We then reach the question as to whether or not the trial court should have substituted its judgment for that of the jury in determining whether or not the defendant was guilty of negligence. When all the evidence is examined in its aspects most favorable to defendant, we find, at most, a disputed factual question as to whether defendant was negligent. Certainly the mere fact that defendant’s vehicle slid on ice is not in itself evidence of negligence. (See, e.g., Brown v. Boyles (1960), 27 Ill. App. 2d 114, 169 N.E.2d 273.) In this regard the statement of the court in Ferdinand v. Lindgren (1961), 32 Ill. App. 2d 133, 140, 177 N.E.2d 10, 14, is instructive:

“[T]hat the mere fact that an automobile has skidded is not indicative of actionable negligence; that proof that the driver of the car, at the time the car skidded, was proceeding at a reasonable speed, and that he had reasonable control of the car under all the circumstances, may, with other facts appearing in evidence, convince a jury that the collision occurred without fault on the part of the defendant.”

Plaintiff’s trial testimony that she had warned defendant about her driving and that she did not have any estimate of the speed was impeached by her prior statement which was introduced at trial. It appears that prior to the collison defendant had negotiated various stops and turns but had encountered no problems and received no complaints. No evidence was adduced at trial indicating that defendant was not attentive or in any way improperly operated her vehicle. In this case, the evidence in no way overwhelmingly favors the plaintiff and, therefore, entry of the judgment notwithstanding the verdict was error.

The judgment of the trial court granting plaintiff a judgment notwithstanding the verdict is, therefore, reversed.

In addition to granting the plaintiff’s motion for a judgment notwithstanding the verdict, the trial court also ruled that plaintiff’s motion for a new trial be granted in the event that judgment for plaintiff notwithstanding the verdict be reversed on appeal, which we have done. Under Supreme Court Rule 366(b) (2) (iv) (Ill. Rev. Stat. 1973, ch. 110A, par. 366(b)(2)(iv)) this court may review and determine any conditional rulings made by the trial court on other questions raised by the post-trial motion. In its order the trial court failed to specify its reasons for conditionally granting the plaintiff’s motion for a new trial. It is to be noted that neither party has briefed the issue of the propriety of the trial court’s conditional granting of a new trial.

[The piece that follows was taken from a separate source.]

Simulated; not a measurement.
{"formula": "C13H14AgF3N2O5S", "space_group": "P-1", "property": "Bader charges", "method": {"name": "r²SCAN+rVV10, with Bader's analysis of the density", "program": "our DFT code", "known_error": "In our tests on over 100 crystals, our DFT code's and VASP's mean charges of an element differed by 0.01 e in the median, and by about 0.3 e at most, in perchlorates, where our DFT code's match a calculation with all the electrons."}, "notes": ["Sites are numbered by element in the order of the structure's list, and are given only where an element's atoms differ by 0.05 e or more.", "A Bader charge is not an oxidation state: in a salt it's usually smaller, and in an alloy it also counts how the atoms share the space.", "Our own script averages the atoms' charges, and gives any maximum of the density on a bond between two like atoms of a non-metal or metalloid to those atoms.", "The remaining notes are on the crystal's structure and ground state.", "r²SCAN+rVV10 puts Cu's and Ag's filled d levels too high, so such a compound's gap is typically 0.6 to 1.1 eV too narrow, and can close."], "values": {"mean_charges_e": {"Ag": 0.62, "C": 0.45, "O": -1.3, "N": -1.31, "H": 0.08, "S": 3.52, "F": -0.68}, "charges_of_unlike_sites_e": {"C1": 0.0, "C2": 0.51, "C3": 1.13, "C4": 0.41, "C5": -0.02, "C6": 0.0, "C7": 0.44, "C8": 1.16, "C9": 0.0, "C10": -0.01, "C11": 1.77, "C12": -0.01, "C13": 0.5, "O1": -1.16, "O2": -1.4, "O3": -1.16, "O4": -1.4, "O5": -1.4, "H1": 0.1, "H2": 0.07, "H3": 0.06, "H4": 0.11, "H5": 0.09, "H6": 0.05, "H7": 0.08, "H8": 0.12, "H9": 0.08, "H10": 0.05, "H11": 0.09, "H12": 0.07, "H13": 0.08, "H14": 0.13}, "mean_basin_volumes_Å3": {"Ag": 21.2, "C": 9.3, "O": 16.2, "N": 12.1, "H": 6.3, "S": 4.8, "F": 15.3}}, "structure": {"cell": {"a": 7.048, "b": 10.819, "c": 11.719, "alpha": 70.52, "beta": 75.88, "gamma": 72.03}, "sites": [["Ag", "2i", 0.1761, 0.0204, 0.4018], ["C", "2i", 0.037, 0.7322, 0.9491], ["C", "2i", 0.0474, 0.1629, 0.1441], ["C", "2i", 0.0478, 0.7012, 0.7252], ["C", "2i", 0.113, 0.5749, 0.5821], ["C", "2i", 0.1342, 0.608, 0.9259], ["C", "2i", 0.1397, 0.5902, 0.8133], ["C", "2i", 0.2499, 0.1036, 0.722], ["C", "2i", 0.3571, 0.9213, 0.6331], ["C", "2i", 0.4289, 0.333, 0.3807], ["C", "2i", 0.4279, 0.2922, 0.2803], ["C", "2i", 0.4386, 0.7945, 0.0769], ["C", "2i", 0.4667, 0.8368, 0.727], ["C", "2i", 0.4599, 0.7571, 0.5302], ["O", "2i", 0.0383, 0.7009, 0.6127], ["O", "2i", 0.1929, 0.6515, 0.2251], ["O", "2i", 0.2453, 0.047, 0.6286], ["O", "2i", 0.2224, 0.8466, 0.2755], ["O", "2i", 0.4996, 0.6421, 0.2946], ["N", "2i", 0.0413, 0.1777, 0.2543], ["N", "2i", 0.3535, 0.8815, 0.5373], ["H", "2i", 0.029, 0.7469, 0.0373], ["H", "2i", 0.0318, 0.5008, 0.6448], ["H", "2i", 0.0835, 0.5991, 0.4892], ["H", "2i", 0.1224, 0.0627, 0.1338], ["H", "2i", 0.1592, 0.2071, 0.6979], ["H", "2i", 0.183, 0.0484, 0.8114], ["H", "2i", 0.2059, 0.5245, 0.996], ["H", "2i", 0.2173, 0.495, 0.7929], ["H", "2i", 0.2746, 0.5357, 0.585], ["H", "2i", 0.405, 0.1018, 0.7239], ["H", "2i", 0.35, 0.4338, 0.3874], ["H", "2i", 0.3453, 0.3615, 0.2075], ["H", "2i", 0.4645, 0.8704, 0.8044], ["H", "2i", 0.4522, 0.7305, 0.4504], ["S", "2i", 0.3249, 0.725, 0.2365], ["F", "2i", 0.2971, 0.8854, 0.0118], ["F", "2i", 0.4226, 0.1426, 0.9269], ["F", "2i", 0.4715, 0.303, 0.9796]], "relaxed_in": "r²SCAN+rVV10", "starting_structure": "a measured one from the Crystallography Open Database"}, "ground_state": {"method": "r²SCAN+rVV10", "program": "our DFT code", "energy_above_hull_meV_per_atom": 297, "magnetic_order": "none"}, "notes_on_the_results": {"notes": ["The basins leave out 2% of the cell, where the density is under 0.001 electrons per bohr³.", "The remaining notes are on the crystal's structure and ground state.", "Its volume ends 6% smaller than in the measured structure from which it began. The calculation leaves out thermal and zero-point expansion."]}, "run_times": {"this_property": ["Our DFT code, r²SCAN+rVV10 single point with Bader charges (78 atoms, 60 k-points): 79 s on 16 vCPUs (Intel Xeon)."]}}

In her brief plaintiff argues that since defendant has not argued *1062this issue, the propriety of the conditional order should be viewed as having been conceded by defendant. We agree. Supreme Court Rule 341(e)(7) (Ill. Rev. Stat. 1973, ch. 110A, par. 341(e)(7)) provides, with reference to the appellant’s brief, “Points not argued are waived and shall not be raised in the reply brief, in oral argument, or on petition for rehearing.” By failing to argue the issue of the propriety of the trial court’s conditional granting of a new trial, we find that the defendant has waived this issue for review. Accordingly, the trial court’s conditional granting of a new trial is affirmed.

The judgment of the trial court granting plaintiff a judgment notwithstanding the verdict and the judgment entered on the jury verdict in the trial of this cause on the issue of damages are, therefore, reversed. The judgment of the trial court conditionally granting plaintiff a new trial is affirmed and the cause is remanded for a new trial.

Reversed and remanded for new trial.